All the songs on Irti are sung in Finnish, but it doesn't set things back at all...the good time feel of the music has a pull that translates in any language. And it's gotta be helping Pojat's cause in Finland to play this sort of thing in a way that Finnish kids can relate. For me, it's a real kick to hear a song like the great Radio Stars hit "Dirty Pictures" reworked with these huge guitars and strange words.

But as I've said, their own songs, written in the same spirit, are as good as the classics they cover. Miika translated the song titles for me and said a bit about each...for example, there's "Sheenako Se Todella On" ("Is It Really Sheena"), which is about Sheena (from the Ramones songs) coming back to Finland from California and wandering about the streets of Tampere. Then there's "Hankeen Seisomaan" ("Standing In A Snowdrift"), a anti-surf/summer song that Miika says he must have written while suffering from a fever. Or "Thaimaa" ("Thailand") which has lyrics that Jussi wrote to go with the Ramones' "Time Bomb", but they didn't like how that worked out so they wrote new music around the words. It seems that a lot of their song ideas come from extending themes in punk classics in this way. It's an effective way to write a tune, judging from the results.

Strangely, although the Ramones and Boys are such a strong influence if you ask Jussi what other music he likes the first name that pops out is AC-DC. He'll then rattle off the Jam and Clash, but then declares that he's very interested in 70s heavy rock. ZZ Top gets a mention. Very unexpected given Pojat's sound. But then Jussi has to be broad minded as he works booking bands in a pub. So when asked about the local scene he has this to say: "Of Finnish groups, I don't know. I have no favorites. I have lots of things to do with music because here where I'm sitting and talking right now I'm working here and I book bands and I have to listen to all kinds of music. So about Finnish groups, there are good ones and there are not-so-good ones as all over the world."

Jussi doesn't buy the idea that Finland (and Europe in general) is suddenly experiencing the birth of a great scene. "I think that all the time there have been good groups in Finland and Sweden and all of Europe", he says, "but the possibilities to get to know about them have been poor. Today the situation is better and you are interested in European groups, to get in touch with them. So we know a lot about European groups today. Ten years ago there were only two or four Swedish groups that came here to play and got a name here. Today there are lots more and people are more interested in other music, too, not only American and English rock and roll, but also European, French, German, Swedish and so on. I'm sure that good bands have always existed, but today the situation is better; bands send tapes and get in touch with other people."

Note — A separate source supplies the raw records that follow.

Simulation summary

W2S3Se (space group Pmm2), +1% uniaxial strain along [001] by PET-OMAD-S+D3(BJ) (machine-learned potential) → E(ε) − E(0) 1.112 meV per atom, stress along the uniaxial loading direction (positive for tension) 2.154 GPa
VAl5 (space group R-3c), +2% equibiaxial strain in (0001), other strain components zero by PET-MAD-S 1.6 (machine-learned potential) → E(ε) − E(0) 7.926 meV per atom, average in-plane stress (tensile positive) 4.051 GPa
ZnSnO3 (space group C2/m), +3.6% uniaxial strain along [010], other dimensions held by PBEsol → E(ε) − E(0) 13.39 meV per atom, stress along the uniaxial loading direction (positive for tension) 9.467 GPa
delta3-MoN, +2% equibiaxial strain in (0001), other strain components zero by PET-OMAD-S (machine-learned potential) → E(ε) − E(0) 16.38 meV per atom, average in-plane stress (tensile positive) 12.77 GPa
CoAl3 (space group P4/mmm), +2.4% (001) biaxial strain by r2SCAN (remark: doubtful) → E(ε) − E(0) 10.95 meV per atom
spinel MgRh2O4 (space group Fd-3m), +1% (111) biaxial strain by MACE-MPA-0 (machine-learned potential) → E(ε) − E(0) 1.481 meV per atom, average in-plane stress (tensile positive) 2.057 GPa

The possibilities for Pojat to cross pollinate within the European scene haven't been so great yet. Miika and Jussi have played Sweden with a previous band, but the crowd was almost all Finnish ex-patriots living in Stockholm with the result that they felt like they really didn't get the foreign gig experience at all...it was more like they were still at home. Maybe that will change as their music hits a wider audience. This summer they record a new single in August and then a new lp for release in the beginning of 1993. In the meantime, they prepare to unleash the summer of Ramones-punk on unsuspecting Finland. Good luck to 'em!